March 19, 2007 — Senators pledged a broad range of support for issues affecting seniors Monday at a meeting with the V.I. chapter of the AARP, including establishment of a council on aging.
"We may not agree on precisely what needs to be done, but we all agree something needs to be done," said Senate President Usie Richards.
Several senators met with AARP members at Gertrude's Monday morning to listen to their concerns and discuss policy priorities and legislation.
Everyone at the breakfast received a report detailing the AARP's V.I. legislative agenda. Major priorities include setting up a territorial council on aging, establishing mandatory universal health insurance, ensuring the solvency of the V.I. Government Employees' Retirement System (GERS) and anti-age-discrimination legislation. The AARP also calls for letting pensioners who work get both Social Security payments and unemployment pay instead of reducing the unemployment pay, as under current law.

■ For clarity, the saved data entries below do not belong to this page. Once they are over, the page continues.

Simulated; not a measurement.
{"formula": "BaP2O6", "space_group": "P2_12_12_1", "property": "pair of antisites", "of": {"defect": "O and P on each other's sites", "ends_as": "another defect, in which an exchanged atom lies far from the site that it was given", "charge": 0}, "method": {"name": "r²SCAN supercell, relaxed in a fixed cell", "program": "dft", "known_error": "It wasn't checked against measurement; in our tests larger cells changed it by up to 0.52 eV, and may change it by more where the two atoms aren't neighbours or leave their sites."}, "notes": ["Two nearby atoms of unlike elements, from among O and P, were exchanged in a supercell of 108 atoms that repeats every 9.5 Å, and all atoms were relaxed in the fixed cell.", "Only the neutral defect was calculated, though in a crystal with a gap a charged one may cost less.", "An element's sites are numbered in the order in which the structure lists them.", "The remaining notes are on the crystal's structure and ground state.", "The gap in r²SCAN is typically 20 to 30% too narrow, by our tests."], "caution": "Some of these results are doubtful; see the notes after them.", "structure": {"cell": {"a": 4.511, "b": 8.35, "c": 13.434}, "sites": [["Ba", "4a", 0.0107, 0.0554, 0.124], ["P", "4a", 0.0368, 0.3234, 0.6536], ["P", "4a", 0.0412, 0.9711, 0.3952], ["O", "4a", -0.0003, 0.868, 0.7402], ["O", "4a", 0.0249, 0.882, 0.2994], ["O", "4a", 0.0309, 0.66, 0.8829], ["O", "4a", 0.0384, 0.3814, 0.0127], ["O", "4a", 0.1319, 0.6391, 0.1155], ["O", "4a", 0.1342, 0.9558, 0.9154]], "relaxed_in": "r²SCAN", "starting_structure": "a measured one from the Crystallography Open Database"}, "values": {"energy_to_exchange_two_nearby_atoms_eV": 7.2}, "ground_state": {"method": "r²SCAN", "program": "dft", "energy_above_hull_meV_per_atom": 0, "magnetic_order": "none"}, "notes_on_the_results": {"notes": ["Those differ slightly, which adds to the error of any difference between the runs, and can by itself fail a check.", "The cheapest pair that stays exchanged is O2–P2 (1.49 Å), whose exchange takes 7.20 eV.", "The exchanged P ends 0.8 Å and the exchanged O ends 1.1 Å from the site that it was given, so the energy is that of what the swap turns into, and not of a plain pair of antisites. The distances that shorten by 0.4 Å or more, to under 3.6 Å, are 1 Ba–O from 2.98 to 2.49 Å, 1 O–P from 3.10 to 1.63 Å, 1 O–P from 2.53 to 1.64 Å, 1 Ba–O from 3.49 to 2.68 Å, 2 P–P from 3.40 to 2.87 Å, 1 O–O from 3.45 to 2.45 Å and 12 more, which may include new bonds. In all, 3 O and 1 P move by 0.8 to 1.4 Å.", "The crystal's gap in r²SCAN is 6.24 eV, and the swap leaves 4.0 electrons in it, about 1.3 eV above the valence band, and 2.0 empty states in it, about 5.3 eV above the valence band. Further filled levels lie up to about 0.2 eV above the valence band.", "A learned potential (PET-OMat) finds that O2–P2 (1.49 Å) goes back, so DFT started that pair from the undistorted crystal. Also relaxed: O1–P1 (1.48 Å), 0.37 eV higher; O4–P2 (3.84 Å), 2.21 eV higher; O2–P1 (3.63 Å), 3.06 eV higher; O1–P1 (3.98 Å), 3.58 eV higher; O5–P1 (3.08 Å), 3.70 eV higher; O1–P2 (3.23 Å), 4.03 eV higher; O6–P2 (1.61 Å), 4.95 eV higher; O5–P2 (1.61 Å), 5.41 eV higher; O2–P1 (3.36 Å), 8.21 eV higher. O2–P1 (3.27 Å), O3–P1 (1.48 Å), O5–P1 (1.61 Å), O4–P2 (1.49 Å), O6–P1 (1.64 Å), O3–P2 (3.39 Å) and O3–P1 (4.17 Å) don't count, since on relaxing one of the two atoms goes back to its own site. But the exchange of O2–P1 (3.27 Å) then leaves another defect, with an atom of P 1.0 Å from the nearest P site. That takes only about 1.9 eV, on the relaxation's k-points and with no further check, so the crystal may disorder more easily than its swap suggests. O4–P2 (3.84 Å), which is much dearer, fails a check, so its own energy is unsure. Of the 49 atoms over 5.1 Å away, it moves 25 by more than the 0.5 Å that is allowed. The largest such move is O's 0.80 Å, so the supercell may be too small for it, or the crystal unstable. Further pairs were relaxed only with that potential, which puts O4–P2 (4.24 Å), O3–P2 (3.64 Å), O4–P1 (3.65 Å) and 14 more higher, though it can misrank them. The relaxation kept any symmetry that the pair has, which may be all that stops its atoms from going back."]}, "run_times": {"this_property": ["The learned potential PET-OMat, relaxations of a supercell with an antisite pair, 2 runs (108 atoms): 6.2 min (18 defect positions) and 7.3 min (16 defect positions) on 16 vCPUs (AMD EPYC).", "r²SCAN relaxation in a fixed cell, 24 runs (108 atoms, 6 k-points): from 51 s (7 steps) to 3.7 min (spin-polarised, 14 steps) on 16 vCPUs, summing to 51 min.", "r²SCAN single point, 36 runs (108 atoms): from 29 s to 1.7 min (both of those: 6 k-points, spin-polarised) on 16 vCPUs, summing to 30 min.", "r²SCAN single point, 2 runs (36 atoms): 34 s (18 k-points) and 63 s (36 k-points) on 4 vCPUs (AMD EPYC).", "r²SCAN single point, 4 runs (108 atoms, 6 k-points, spin-polarised): 3.0 to 8.1 min each on 16 vCPUs (AMD EPYC), summing to 23 min.", "Together these used 31 vCPU-hours.", "Its runs, timed or not, include those on the perfect crystal."]}}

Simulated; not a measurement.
{"formula": "FeGaIrO6", "space_group": "P-31c", "property": "electric field gradients and quadrupole couplings", "method": {"name": "r²SCAN+U (U = 2.5 eV on Fe)", "program": "our DFT code", "known_error": "In our tests on 74 crystals, none a known magnet or with a U, 83 quadrupole couplings lay typically 10% from the measured ones, but small ones can be far off, and in four salts with nearly degenerate d orbitals Fe's Mössbauer splittings were mostly 1.6 to 3 times too large."}, "notes": ["The gradients are for atoms at rest. Vzz is the tensor's principal value of largest size. A coupling is the size of eQVzz/h, for the isotope's tabulated quadrupole moment Q (Stone, IAEA, INDC(NDS)-0833, 2021). The gradients are calculated with harder PAW data than usual, which can change the gradients at elements other than Ir by about a tenth.", "Spin–orbit coupling is left out, which can move the gradients at and beside Ir. In our tests it moved some heavy elements' by next to nothing, and Bi's in Bi₂Se₃ by over half.", "The gradient at Ir is less sure than the known error says. In our repeats of gradients over 0.3 × 10²¹ V/m² that passed our other checks, our DFT code's and VASP's sizes differed by over a quarter at 17 of 48 sites of Ni and 12 of 44 of Ir, against 4% of all others.", "The remaining notes are on the crystal's structure and ground state.", "A non-collinear magnetic order, of which none was calculated, may be lower.", "The ground state's band edges weren't searched for again with spin–orbit coupling, so its gap with that may be too wide. The ground state's two gaps alone don't show whether spin–orbit coupling has inverted the bands.", "With spin–orbit coupling a gap in r²SCAN+U is usually too narrow, unless the bands are inverted, so it needn't be nearer the real one than the gap without.", "The magnetic orders were compared without spin–orbit coupling, which is strong on Ir, and can change which is lowest.", "r²SCAN+U can choose the wrong magnetic order, or give one to a crystal that really has none."], "caution": "Some of these results are doubtful; see the notes after them.", "structure": {"cell": {"a": 4.989, "c": 8.651}, "sites": [["Fe", "2b", 0, 0, 0], ["Ga", "2c", "1/3", "2/3", 0.25], ["Ir", "2d", "2/3", "1/3", 0.25], ["O", "12i", 0.0059, 0.3459, 0.6292]], "relaxed_in": "r²SCAN+U (U = 2.5 eV on Fe)", "starting_structure": "a calculated one from the Alexandria database"}, "values": {"sites": {"Fe": {"Vzz_1e21_V_per_m2": -0.56, "asymmetry": 0.29}, "Ga": {"Vzz_1e21_V_per_m2": -1.88, "asymmetry": 0.76, "isotope": "69Ga", "quadrupole_coupling_size_MHz": 7.76, "highest_NQR_line_MHz": 4.24}, "O": {"Vzz_1e21_V_per_m2": 6.46, "asymmetry": 0.87, "isotope": "17O", "quadrupole_coupling_size_MHz": 4.0, "highest_NQR_line_MHz": 1.08}}}, "ground_state": {"method": "r²SCAN+U", "program": "our DFT code", "energy_above_hull_meV_per_atom": 88, "magnetic_order": "antiferromagnetic"}, "notes_on_the_results": {"notes": ["By Löwdin's projections, Ir's d orbitals hold 6.58 electrons, and dxy + dx²−y² − (dxz + dyz)/2 − dz² is −0.04, with z along the axis of Vzz. These counts move charge from anions to cations, so they compare only between sites with like neighbours, and to about 0.03 electron. A positive imbalance makes Vzz more positive, but uneven p orbitals, which aren't counted, often outweigh it.", "The gradients are those of the magnetic state, whose order, uneven filling of the orbitals or slight distortion can give a site a gradient or an asymmetry that the structure's symmetry forbids. Where it makes a site's atoms differ, the largest is given. Vzz runs from −6.25 to +6.46 at O. An NQR line leaves out the hyperfine field of that order, which would split it.", "Where the asymmetry is near 1, Vzz's sign and axis say little.", "The remaining notes are on the crystal's structure and ground state.", "In its magnetic order, a distortion strains the crystal by up to 0.3% and shifts atoms by up to 0.02 Å, which is averaged out in the structure that is given.", "The electrons with a U may settle in several states, and this is the lowest that a search found in this cell.", "The crystal has moments on Ir, which has no U, and in our tests on such compounds so narrow a gap in r²SCAN+U was typically a seventh of HSE06's."]}, "run_times": {"this_property": ["Our DFT code, r²SCAN+U single point with electric field gradients (36 atoms, 108 k-points, spin-polarised, 800 eV cutoff): 2.0 min on 16 vCPUs (AMD EPYC).", "Our DFT code, r²SCAN+U single point (36 atoms, 108 k-points, spin-polarised): 48 s on 16 vCPUs (AMD EPYC).", "Together these used 45 vCPU-minutes."]}}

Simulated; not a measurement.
{"formula": "Sr3Bi2Te2S4", "space_group": "R-3m", "property": "dielectric response", "method": {"name": "r²SCAN perturbation theory for the field, and r²SCAN+rVV10 finite displacements for the vibrations, at 0 K", "program": "dft", "known_error": "In our tests of r²SCAN on salts of Pb or Bi, without spin–orbit coupling, the static permittivity was typically 17% from the measured one and up to 68% (12 crystals), and no electronic permittivity under 10 was compared with a measurement."}, "notes": ["The indices and the reflectance, at normal incidence, hold well below the gap and above the vibrations, and the polarisability is by Clausius and Mossotti's relation. A single permittivity is a mean over directions, and the single index and the reflectance follow from the mean electronic permittivity. The principal indices are listed lowest first, and the birefringence is their spread.", "Tensors have x along a and y in the plane of a and b, and a Born tensor is that of the atom at its site's listed position, with a row for each direction of the field. An element's sites are numbered in the structure's order.", "The listed frequencies are harmonic, at Γ and transverse, with each degenerate set given once. Stability away from Γ wasn't calculated.", "The remaining notes are on the crystal's structure and ground state.", "The ground state's two gaps alone don't show whether spin–orbit coupling has inverted the bands.", "Without spin–orbit coupling, the gap in r²SCAN+rVV10 of a compound of Pb, Bi or Po can be far wider than the real one, as it is in PbTe and Bi₂Te₃.", "With spin–orbit coupling a gap in r²SCAN+rVV10 is usually too narrow, unless the bands are inverted, so it needn't be nearer the real one than the gap without."], "caution": "Some of these results are doubtful; see the notes after them.", "values": {"static_permittivity": 26.5, "electronic_permittivity": 8.36, "ionic_permittivity": 18.2, "refractive_index": 2.89, "principal_refractive_indices": [2.482, 3.075, 3.075], "birefringence": 0.593, "reflectance_below_the_gap": 0.236, "electronic_polarisability_Å3_per_formula_unit": 55.0, "static_permittivity_tensor": [[33.7, 0, 0], [0, 33.7, 0], [0, 0, 12.1]], "electronic_permittivity_tensor": [[9.46, 0, 0], [0, 9.46, 0], [0, 0, 6.16]], "born_charges_e": [{"site": "Sr1", "mean": 2.69, "tensor": [[2.36, 0, 0], [0, 2.36, 0], [0, 0, 3.36]]}, {"site": "Sr2", "mean": 2.62, "tensor": [[2.33, 0, 0], [0, 2.33, 0], [0, 0, 3.2]]}, {"site": "Bi", "mean": 4.11, "tensor": [[5.34, 0, 0], [0, 5.34, 0], [0, 0, 1.65]]}, {"site": "Te", "mean": -1.73, "tensor": [[-2.39, 0, 0], [0, -2.39, 0], [0, 0, -0.42]]}, {"site": "S1", "mean": -3.61, "tensor": [[-4.03, 0, 0], [0, -4.03, 0], [0, 0, -2.77]]}, {"site": "S2", "mean": -2.73, "tensor": [[-2.43, 0, 0], [0, -2.43, 0], [0, 0, -3.34]]}], "infrared_active_frequencies_cm-1": [40, 68, 92, 107, 151, 165, 179, 191, 200, 263], "permittivity_that_each_adds": [6.76, 0.0, 3.29, 2.26, 0.02, 0.14, 2.54, 1.35, 1.78, 0.05], "other_optical_frequencies_cm-1": [22, 37, 69, 108, 115, 159, 180, 192, 248, 273], "highest_polar_longitudinal_frequency_cm-1": 287}, "structure": {"cell": {"a": 4.261, "c": 61.865}, "sites": [["Sr", "3a", 0, 0, 0], ["Sr", "6c", 0, 0, 0.2773], ["Bi", "6c", 0, 0, 0.4458], ["Te", "6c", 0, 0, 0.1923], ["S", "6c", 0, 0, 0.0835], ["S", "6c", 0, 0, 0.3614]], "relaxed_in": "r²SCAN+rVV10", "starting_structure": "a calculated one, made by putting other elements into a structure from the Materials Project or the Crystallography Open Database and relaxing it with the learned potential PET-OMat"}, "ground_state": {"method": "r²SCAN+rVV10", "program": "dft", "energy_above_hull_meV_per_atom": 12, "magnetic_order": "none"}, "notes_on_the_results": {"notes": ["The least direct gap is only 1.32 eV in r²SCAN+rVV10, whose gaps are usually too narrow, and spin–orbit coupling is left out, so the electronic permittivity and the figures that follow from it may be far off.", "Of the 18.2 that the ions add to the mean permittivity, 6.76 comes from the vibration at 40 cm⁻¹ (kinetic energy 47% Sr, 32% Bi and 16% S), 3.29 from that at 92 cm⁻¹ (61% Sr, 15% Te, 12% Bi and 11% S) and 2.54 from that at 179 cm⁻¹ (82% S and 13% Sr). The polar vibrations' mean frequency, weighted by what each adds and taken over inverse squares, is 60 cm⁻¹.", "The lowest optical vibration's kinetic energy is 66% Bi and 28% Te, and the highest one's 78% S and 22% Sr.", "Spin–orbit coupling more than halves the gap in r²SCAN+rVV10, so these values, which leave it out, may be far off.", "The structure's symmetry forbids piezoelectricity."]}, "run_times": {"this_property": ["r²SCAN+rVV10 finite-difference Γ-point phonons with their ground state (11 atoms, 100 k-points): 54 s on 16 vCPUs (AMD EPYC).", "r²SCAN DFPT permittivity and Born charges with their ground state (11 atoms, 100 k-points, further k-points of its own for the field's response): 41 s on 16 vCPUs (AMD EPYC).", "Together these used 25 vCPU-minutes."]}}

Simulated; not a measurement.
{"formula": "Sr2MgPd4Zn3", "space_group": "P-4m2", "property": "relaxed structure and formation energy", "method": {"name": "r²SCAN", "program": "dft", "known_error": "On alloys and other crystals with few anions or none in our tests, it missed measured formation enthalpies by 0.05 eV per atom and volumes by 1.5% on average. Its competing phases and elements may have used any of our builds. Put on one zero, their energies agreed within 0.13 meV per atom in nine of ten, but about one magnetic run in fifty ended in another state."}, "notes": ["A learned potential took the relaxation's first steps, and DFT finished it. No distortion of lower symmetry was looked for, except any that an order of spins or orbitals brings, so the crystal may be unstable against one.", "The hull is built from a list of measured and predicted phases of these elements, in the same method. Most of those were relaxed by a learned potential and then loosely by DFT, which in a few left the potential's cell as it was.", "In our tests the cohesive energies of 22 transition metals missed by 0.4 eV per atom on average, and a compound carries its elements' errors in proportion.", "The states at the Fermi level are averaged over about 0.1 eV.", "A label such as Pd1 counts that element's sites, in the structure's order.", "Our list of phases has no other structure of this formula, so none was compared."], "structure": {"cell": {"a": 4.316, "c": 10.774}, "sites": [["Sr", "2g", 0, 0.5, 0.2619], ["Mg", "1a", 0, 0, 0], ["Pd", "1c", 0.5, 0.5, 0.5], ["Pd", "1d", 0, 0, 0.5], ["Pd", "2g", 0, 0.5, 0.8615], ["Zn", "1b", 0.5, 0.5, 0], ["Zn", "2g", 0, 0.5, 0.6248]], "relaxed_in": "r²SCAN", "before_relaxation": {"source": "a calculated one from the Alexandria database", "space_group": "P-4m2", "cell": {"a": 4.274, "c": 11.263}, "sites": [["Sr", "2g", 0, 0.5, 0.2612], ["Mg", "1a", 0, 0, 0], ["Pd", "1c", 0.5, 0.5, 0.5], ["Pd", "1d", 0, 0, 0.5], ["Pd", "2g", 0, 0.5, 0.8578], ["Zn", "1b", 0.5, 0.5, 0], ["Zn", "2g", 0, 0.5, 0.6282]]}}, "values": {"formation_energy_eV_per_atom": -0.598, "energy_above_hull_meV_per_atom": 22, "cohesive_energy_eV_per_atom": 3.21, "band_gap_eV": 0.0, "states_at_fermi_level_per_eV_per_atom": 0.34, "unenhanced_sommerfeld_coefficient_mJ_per_K2_per_mol_of_atoms": 0.81, "density_g_per_cm3": 6.8, "volume_Å3_per_atom": 20.07, "magnetic_order": "none", "dimensions_of_bonding": 3, "is_polar": false, "nearest_neighbours_Å": {"Pd–Zn": 2.54, "Mg–Pd": 2.62, "Sr–Zn": 3.29}, "neighbours": {"Sr": "6 Zn (4 at 3.29 and 2 at 3.55 Å), 8 Pd (4 at 3.33 and 4 at 3.35 Å) and 2 Mg at 3.55 Å", "Mg": "4 Pd at 2.62 Å, 4 Zn at 3.05 Å and 4 Sr at 3.55 Å [distorted cuboctahedron]", "Pd1 and Pd2": "4 Zn at 2.54 Å, 4 Pd at 3.05 Å and 4 Sr at 3.35 Å [distorted cuboctahedron]", "Pd3": "3 Zn (1 at 2.55 and 2 at 2.62 Å), 2 Mg at 2.62 Å and 4 Sr at 3.33 Å", "Zn1": "4 Pd at 2.62 Å, 4 Mg at 3.05 Å and 4 Sr at 3.55 Å [distorted cuboctahedron]", "Zn2": "5 Pd (4 at 2.54 and 1 at 2.55 Å) and 4 Sr at 3.29 Å"}, "lowest_mixture_of_other_formulas": [{"formula": "SrPdZn", "space_group": "P6_3/mmc", "share_of_atoms": 0.4, "formation_energy_eV_per_atom": -0.573, "structure_is_from": "Alexandria"}, {"formula": "MgPd", "space_group": "Pm-3m", "share_of_atoms": 0.2, "formation_energy_eV_per_atom": -0.717, "structure_is_from": "the Materials Project"}, {"formula": "SrPd3Zn2", "space_group": "P6/mmm", "share_of_atoms": 0.2, "formation_energy_eV_per_atom": -0.676, "structure_is_from": "Alexandria"}, {"formula": "SrPd2Zn3", "space_group": "P6/mmm", "share_of_atoms": 0.2, "formation_energy_eV_per_atom": -0.558, "structure_is_from": "OQMD"}], "energy_above_that_mixture_meV_per_atom": 22}, "notes_on_the_results": {"notes": ["The formation energy is relative to fcc Sr (ferromagnetic in r²SCAN, unlike the real metal; the moments lower that metal by about 8 meV per Sr atom), hcp Mg, fcc Pd (ferromagnetic in r²SCAN, unlike the real metal; the moments lower that metal by about 10 meV per Pd atom) and hcp Zn.", "No lower state came from starting with parallel spins."]}, "run_times": {"relaxation_and_ground_state": ["The learned potential PET-MAD, first guess at the structure, which DFT may not use (10 atoms): 13 s on 4 vCPUs (AMD EPYC).", "r²SCAN single point, 5 runs (10 atoms): from 19 s (64 k-points, spin-polarised) to 54 s (432 k-points) on 4 vCPUs (AMD EPYC), summing to 2.7 min.", "r²SCAN relaxation (10 atoms, 196 k-points, 5 steps): 13 s on 16 vCPUs (AMD EPYC).", "r²SCAN single point with band energies (10 atoms, 256 k-points, bands at 121 k-points): 14 s on 16 vCPUs (AMD EPYC).", "Together these used 19 vCPU-minutes."]}}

The 10 or so senators in attendance each spoke in support of the agenda and of the importance of taking proper care of the elderly. The meeting was originally scheduled to go on all day, but had to be shortened because of a scheduled confirmation hearing on St. Thomas in the afternoon.
When he addressed the gathering, Richards outlined the majority coalition's legislative agenda. He touched on health care, the homeless, education, roads and other pressing issues in the community. He also pointed to legislation on the 27th Legislature's agenda for each issue rather than focusing solely on issues specific to seniors. Later Richards expressed his support for the basic goals behind the AARP legislative agenda, as did all of the senators at the meeting.
"What about those who don't have someone to take care of them when they get old?" Sen. Carlton Dowe asked the crowd. "We have a responsibility to take care of our own, take care of those who need help."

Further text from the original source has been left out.